Mechanical Characterization and Modeling of Glass Fiber-Reinforced Polyamide Built by Additive Manufacturing

Additive manufacturing (AM) is an emerging technology with the greatest potential impact on many engineering applications. Among the AM technologies, material extrusion is particularly interesting for plastic components due to its versatility and cost-effectiveness. There is, however, a limited knowledge of design methods to predict the mechanical strength of parts built by material extrusion. The materials are polymers, sometimes also reinforced, and deposited in layers like in laminated composites. Therefore, the mechanical behavior and strength can be characterized and modeled with methods already known for composite materials. Such tools are the classical lamination theory (CLT) and the failure criteria for composites.

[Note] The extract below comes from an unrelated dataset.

-2.05, "dipole_D": -1.74, "next_configuration_eV": 0.56, "starts_tried": 26}, {"distance_Å": 0.45, "screening": 0.0619, "electrons": "34 σ, 36 π, 14 δ, 3 φ", "spin": 3, "S²": 3.75, "highest_filled_level_eV": -3.2, "dipole_D": -3.04, "starts_tried": 25}, {"distance_Å": 0.5, "screening": 0.0501, "electrons": "35 σ, 36 π, 14 δ, 2 φ", "spin": 5, "S²": 8.76, "highest_filled_level_eV": -2.99, "dipole_D": -1.24, "next_configuration_eV": 0.57, "starts_tried": 31}, {"distance_Å": 0.6, "screening": 0.0345, "electrons": "35 σ, 38 π, 14 δ", "spin": 5, "S²": 8.76, "highest_filled_level_eV": -3.59, "dipole_D": -0.9, "spin_in_other_methods": {"ωB97M-V": 3}, "next_configuration_eV": 0.35, "starts_tried": 27}, {"distance_Å": 0.7, "screening": 0.0243, "electrons": "36 σ, 38 π, 13 δ", "spin": 3, "S²": 3.76, "highest_filled_level_eV": -2.93, "dipole_D": -2.03, "spin_in_other_methods": {"LDA": 1, "ωB97M-V": 1}, "next_configuration_eV": 0.13, "starts_tried": 21}, {"distance_Å": 0.8, "screening": 0.0169, "electrons": "36 σ, 39 π, 12 δ", "spin": 1, "S²": 0.76, "highest_filled_level_eV": -2.92, "dipole_D": -2.36, "next_configuration_eV": 0.85, "starts_tried": 14}, {"distance_Å": 0.9, "screening": 0.0118, "electrons": "36 σ, 39 π, 12 δ", "spin": 1, "S²": 0.76, "highest_filled_level_eV": -3.01, "dipole_D": -2.03, "starts_tried": 14}, {"distance_Å": 1.0, "screening": 0.00838, "electrons": "36 σ, 39 π, 12 δ", "spin": 1, "S²": 0.76, "highest_filled_level_eV": -3.16, "dipole_D": -1.99, "starts_tried": 14}, {"distance_Å": 1.1, "screening": 0.0061, "electrons": "36 σ, 39 π, 12 δ", "spin": 1, "S²": 0.76, "highest_filled_level_eV": -3.3, "dipole_D": -2.09, "starts_tried": 14}, {"distance_Å": 1.2, "screening": 0.00448, "electrons": "36 σ, 39 π, 12 δ", "spin": 1, "S²": 0.76, "highest_filled_level_eV": -3.42, "dipole_D": -2.2, "starts_tried": 12}, {"distance_Å": 1.3, "screening": 0.00327, "electrons": "36 σ, 39 π, 12 δ", "spin": 1, "S²": 0.76, "highest_filled_level_eV": -3.53, "dipole_D": -2.24, "starts_tried": 8}, {"distance_Å": 1.4, "screening": 0.00235, "electrons": "36 σ, 39 π, 12 δ", "spin": 1, "S²": 0.76, "highest_filled_level_eV": -3.65, "dipole_D": -2.19, "starts_tried": 8}, {"distance_Å": 1.5, "screening": 0.00165, "electrons": "36 σ, 39 π, 12 δ", "spin": 1, "S²": 0.76, "highest_filled_level_eV": -3.79, "dipole_D": -2.06, "starts_tried": 8}, {"distance_Å": 1.6, "screening": 0.00111, "electrons": "36 σ, 39 π, 12 δ", "spin": 1, "S²": 0.76, "highest_filled_level_eV": -3.95, "dipole_D": -1.86, "starts_tried": 7}, {"distance_Å": 1.8, "screening": 0.000407, "electrons": "36 σ, 39 π, 12 δ", "spin": 1, "S²": 0.76, "highest_filled_level_eV": -4.33, "dipole_D": -1.34, "starts_tried": 5}, {"distance_Å": 2.0, "screening": 3.04e-05, "electrons": "36 σ, 39 π, 12 δ", "spin": 1, "S²": 0.76, "highest_filled_level_eV": -4.72, "dipole_D": -0.72, "starts_tried": 5}, {"distance_Å": 2.2, "screening": -0.000155, "electrons": "36 σ, 39 π, 12 δ", "spin": 1, "S²": 0.76, "highest_filled_level_eV": -5.09, "dipole_D": -0.03, "starts_tried": 8}, {"distance_Å": 2.4, "screening": -0.00023, "electrons": "36 σ, 39 π, 12 δ", "spin": 1, "S²": 0.76, "highest_filled_level_eV": -5.42, "dipole_D": 0.67, "starts_tried": 9}]}, "convergence_with_the_basis": [{"distance_Å": 0.5, "r²SCAN_eV": {"double_zeta": 2654.5, "triple_zeta": 2628.2, "quadruple_zeta": 2622.0}, "triple_over_quadruple_in_%": 0.2}, {"distance_Å": 0.9, "r²SCAN_eV": {"double_zeta": 345.6, "triple_zeta": 342.7, "quadruple_zeta": 341.9}, "triple_over_quadruple_in_%": 0.3}, {"distance_Å": 1.5, "r²SCAN_eV": {"double_zeta": 28.95, "triple_zeta": 28.77, "quadruple_zeta": 28.66}, "triple_over_quadruple_in_%": 0.4}, {"distance_Å": 1.8, "r²SCAN_eV": {"double_zeta": 5.972, "triple_zeta": 5.919, "quadruple_zeta": 5.868}, "triple_over_quadruple_in_%": 0.9}], "against_VASP": {"about": "How close VASP's PAW files can come. These are other runs than those above: r²SCAN without spin and with Fermi smearing of 0.3 eV, for the pair and its atoms, so that both codes treat spin and occupations alike. The values are free energies. VASP had its PBE-made files, a cubic box of 11 Å and the stated cutoff. Its error is against PySCF with all electrons, and includes those of its frozen cores, its overlapping spheres, its cutoff and its box, and that of PySCF's basis. The box's reached 3.5% in tests with Cs, at 3 eV. VASP's error is given as a percentage only where the all-electron repulsion is over 3 eV. A null is a run that didn't converge or finish, as VASP's may not where its spheres overlap far.", "values": [{"distance_Å": 1.0, "all_electrons_eV": 219.7, "VASP_eV": {"Br and Te at 400 eV": 198.1, "Br_GW and Te_sv_GW at 900 eV": 182.5}, "error_in_%": {"Br and Te at 400 eV": -9.8, "Br_GW and Te_sv_GW at 900 eV": -16.9}}, {"distance_Å": 1.1, "all_electrons_eV": 145.2, "VASP_eV": {"Br and Te at 400 eV": 147.5, "Br_GW and Te_sv_GW at 900 eV": 127.0}, "error_in_%": {"Br and Te at 400 eV": 1.6, "Br_GW and Te_sv_GW at 900 eV": -12.6}}, {"distance_Å": 1.2, "all_electrons_eV": 97.69, "VASP_eV": {"Br and Te at 400 eV": 106.0, "Br_GW and Te_sv_GW at 900 eV": 90.05}, "error_in_%": {"Br and Te at 400 eV": 8.5, "Br_GW and Te_sv_GW at 900 eV": -7.8}}, {"distance_Å": 1.3, "all_electrons_eV": 65.89, "VASP_eV": {"Br and Te at 400 eV": 73.03, "Br_GW and Te_sv_GW at 900 eV": 63.51}, "error_in_%": {"Br and Te at 400 eV": 10.8, "Br_GW and Te_sv_GW at 900 eV": -3.6}}, {"distance_Å": 1.4, "all_electrons_eV": 43.96, "VASP_eV": {"Br and Te at 400 eV": 48.4, "Br_GW and Te_sv_GW at 900 eV": 43.62}, "error_in_%": {"Br and Te at 400 eV": 10.1, "Br_GW and Te_sv_GW at 900 eV": -0.8}}, {"distance_Å": 1.5, "all_electrons_eV": 28.7, "VASP_eV": {"Br and Te at 400 eV": 31.01, "Br_GW and Te_sv_GW at 900 eV": 28.83}, "error_in_%": {"Br and Te at 400 eV": 8.0, "Br_GW and Te_sv_GW at 900 eV": 0.4}}, {"distance_Å": 1.6, "all_electrons_eV": 18.11, "VASP_eV": {"Br and Te at 400 eV": 19.18, "Br_GW and Te_sv_GW at 900 eV": 18.2}, "error_in_%": {"Br and Te at 400 eV": 5.9, "Br_GW and Te_sv_GW at 900 eV": 0.5}}, {"distance_Å": 1.8, "all_electrons_eV": 5.848, "VASP_eV": {"Br and Te at 400 eV": 6.036, "Br_GW and Te_sv_GW at 900 eV": 5.816}, "error_in_%": {"Br and Te at 400 eV": 3.2, "Br_GW and Te_sv_GW at 900 eV": -0.6}}, {"distance_Å": 2.0, "all_electrons_eV": 0.333, "VASP_eV": {"Br and Te at 400 eV": 0.338, "Br_GW and Te_sv_GW at 900 eV": 0.29}}, {"distance_Å": 2.2, "all_electrons_eV": -1.897, "VASP_eV": {"Br and Te at 400 eV": -1.917, "Br_GW and Te_sv_GW at 900 eV": -1.93}}]}, "run_times": ["a free atom's levels in PySCF, in r²SCAN and then Hartree–Fock, to choose its frozen core, 2 runs (1 atoms): 5 s each on 16 vCPUs (AMD EPYC).", "all-electron runs of a free atom in PySCF: a search of its configurations in r²SCAN, and then LDA, PBE0, ωB97M-V, Hartree–Fock, MP2 and CCSD(T), 2 runs (1 atoms): 13 to 67 s each on 16 vCPUs (AMD EPYC).", "all-electron runs of the pair at each distance in PySCF: a search of its configurations in r²SCAN, and then LDA, PBE0, ωB97M-V, Hartree–Fock, MP2 and CCSD(T) (2 atoms): 3,838 s on 32 vCPUs (AMD EPYC).", "a search of the pair's configurations, in all-electron Hartree–Fock in PySCF (2 atoms): 1,089 s on 16 vCPUs (AMD EPYC).", "all-electron r²SCAN single points without spin in PySCF, of the pair and its atoms (2 atoms): 124 s on 16 vCPUs (AMD EPYC)."]}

This paper addresses an analysis of a composite material made of long-fiber glass in a polyamide matrix built by additive manufacturing; in this relatively new technique, a continuous fiber is inserted between layers of polyamide deposited from a wire with a fused filament fabrication (FFF) 3D printer. The mechanical behavior was studied from tensile tests that were carried out to demonstrate the feasibility of modeling with the mentioned tools, and the material properties for predicting the stiffness and strength of components built with that technique were identified. The results show that the classical models for the mechanical behavior of composite materials are well-suited for this material to predict the influence of the main building parameters.